**What to do:** All of the data below is to be written out again exactly.

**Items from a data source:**
Computed values

- FeGeAl (I4mm): r²SCAN lowest zone-center optical phonon frequency (negative if imaginary) 199.6 1/cm
- Co₂InGe (cobalt indium germanide) (Fm3̄m): WC density of states within about 0.2 eV of the Fermi energy 0.438 states/eV per atom, average band velocity magnitude at E_F 4.644 10⁵ m/s, spin polarisation near the Fermi level 21.28 %, maximum spin magnetic moment on a single atom 0.689 μ_B
- intermetallic W₂RuPt₉ (P4/mmm): PET-OMat-S (machine-learned potential) incompressibility 250 GPa
- intermetallic YNi₂Zn (Pmma), +1.2% shear, axes [100] and [001]: OFR2 density of states within about 0.2 eV of the Fermi energy 0.704 states/eV per atom
- intermetallic TaCoPd₆ (P6̄m2): PET-OMat-S (machine-learned potential) lowest zone-center optical phonon frequency (negative if imaginary) 49.43 1/cm
- Fr8Pd4SbP3 (Imm2): PET-MAD-S 1.6 (machine-learned potential) (remark: without LO-TO splitting) highest-frequency Γ mode without LO–TO splitting 351 1/cm
- Cd₅HgS₅Te (P3m1): HSE mean atomic volume 27.1 Å³/atom
- Hg₂Mg₃Se₄Te (Imm2): MACE-MPA-0 (machine-learned potential) incompressibility 40 GPa
- cubic perovskite TlNiF3 (Pm-3m), +2% biaxial strain in the (110) plane: PBEsol+DMFT maximum dynamically screened moment of a d shell in the paramagnetic state 1.939 μ_B, largest instantaneous d-shell magnetic moment 1.955 μ_B
- carbon diselenide (CSe₂) (Pa3̄), at a pressure of 0.5 GPa: evGW0@PBEsol calculated E_g 4.23 eV
- Ca₂Ni₂O₅ (calcium nickel oxide) (P4/mmm), (110) in-plane biaxial strain of +3.6%: SG4 calculated E_g 0.00 eV
- intermetallic Ti₃Ru (Fm3̄m), at a pressure of 7.5 GPa: BEEF-vdW (remark: doubtful) mean atomic volume 15.0 Å³/atom
- intermetallic Ag₄Co (Ibam): optB88-vdW net spin moment 0.31 μB per atom
- UHg2 (P6/mmm): PET-OMat-S (machine-learned potential) mean atomic volume 23.4 Å³/atom [experiment: volume = 23.00 Å³/atom (diffraction)]
- Sr₃MgFe₂O₉ (strontium magnesium iron oxide) (P3̄m1), (0001) in-plane biaxial strain of -4.5%: MACE-MPA-0 (machine-learned potential) ΔE vs. the undeformed cell 39.23 meV atom⁻¹, average in-plane stress (tensile positive) -12.20 GPa
- Pb4SnSe2Te3 (Imm2), +4.5% biaxial strain in the (010) plane: HSE mean atomic volume 34.7 Å³/atom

**Result of the exercise:**
Computed values

- FeGeAl (I4mm): r²SCAN lowest zone-center optical phonon frequency (negative if imaginary) 199.6 1/cm
- Co₂InGe (cobalt indium germanide) (Fm3̄m): WC density of states within about 0.2 eV of the Fermi energy 0.438 states/eV per atom, average band velocity magnitude at E_F 4.644 10⁵ m/s, spin polarisation near the Fermi level 21.28 %, maximum spin magnetic moment on a single atom 0.689 μ_B
- intermetallic W₂RuPt₉ (P4/mmm): PET-OMat-S (machine-learned potential) incompressibility 250 GPa
- intermetallic YNi₂Zn (Pmma), +1.2% shear, axes [100] and [001]: OFR2 density of states within about 0.2 eV of the Fermi energy 0.704 states/eV per atom
- intermetallic TaCoPd₆ (P6̄m2): PET-OMat-S (machine-learned potential) lowest zone-center optical phonon frequency (negative if imaginary) 49.43 1/cm
- Fr8Pd4SbP3 (Imm2): PET-MAD-S 1.6 (machine-learned potential) (remark: without LO-TO splitting) highest-frequency Γ mode without LO–TO splitting 351 1/cm
- Cd₅HgS₅Te (P3m1): HSE mean atomic volume 27.1 Å³/atom
- Hg₂Mg₃Se₄Te (Imm2): MACE-MPA-0 (machine-learned potential) incompressibility 40 GPa
- cubic perovskite TlNiF3 (Pm-3m), +2% biaxial strain in the (110) plane: PBEsol+DMFT maximum dynamically screened moment of a d shell in the paramagnetic state 1.939 μ_B, largest instantaneous d-shell magnetic moment 1.955 μ_B
- carbon diselenide (CSe₂) (Pa3̄), at a pressure of 0.5 GPa: evGW0@PBEsol calculated E_g 4.23 eV
- Ca₂Ni₂O₅ (calcium nickel oxide) (P4/mmm), (110) in-plane biaxial strain of +3.6%: SG4 calculated E_g 0.00 eV
- intermetallic Ti₃Ru (Fm3̄m), at a pressure of 7.5 GPa: BEEF-vdW (remark: doubtful) mean atomic volume 15.0 Å³/atom
- intermetallic Ag₄Co (Ibam): optB88-vdW net spin moment 0.31 μB per atom
- UHg2 (P6/mmm): PET-OMat-S (machine-learned potential) mean atomic volume 23.4 Å³/atom [experiment: volume = 23.00 Å³/atom (diffraction)]
- Sr₃MgFe₂O₉ (strontium magnesium iron oxide) (P3̄m1), (0001) in-plane biaxial strain of -4.5%: MACE-MPA-0 (machine-learned potential) ΔE vs. the undeformed cell 39.23 meV atom⁻¹, average in-plane stress (tensile positive) -12.20 GPa
- Pb4SnSe2Te3 (Imm2), +4.5% biaxial strain in the (010) plane: HSE mean atomic volume 34.7 Å³/atom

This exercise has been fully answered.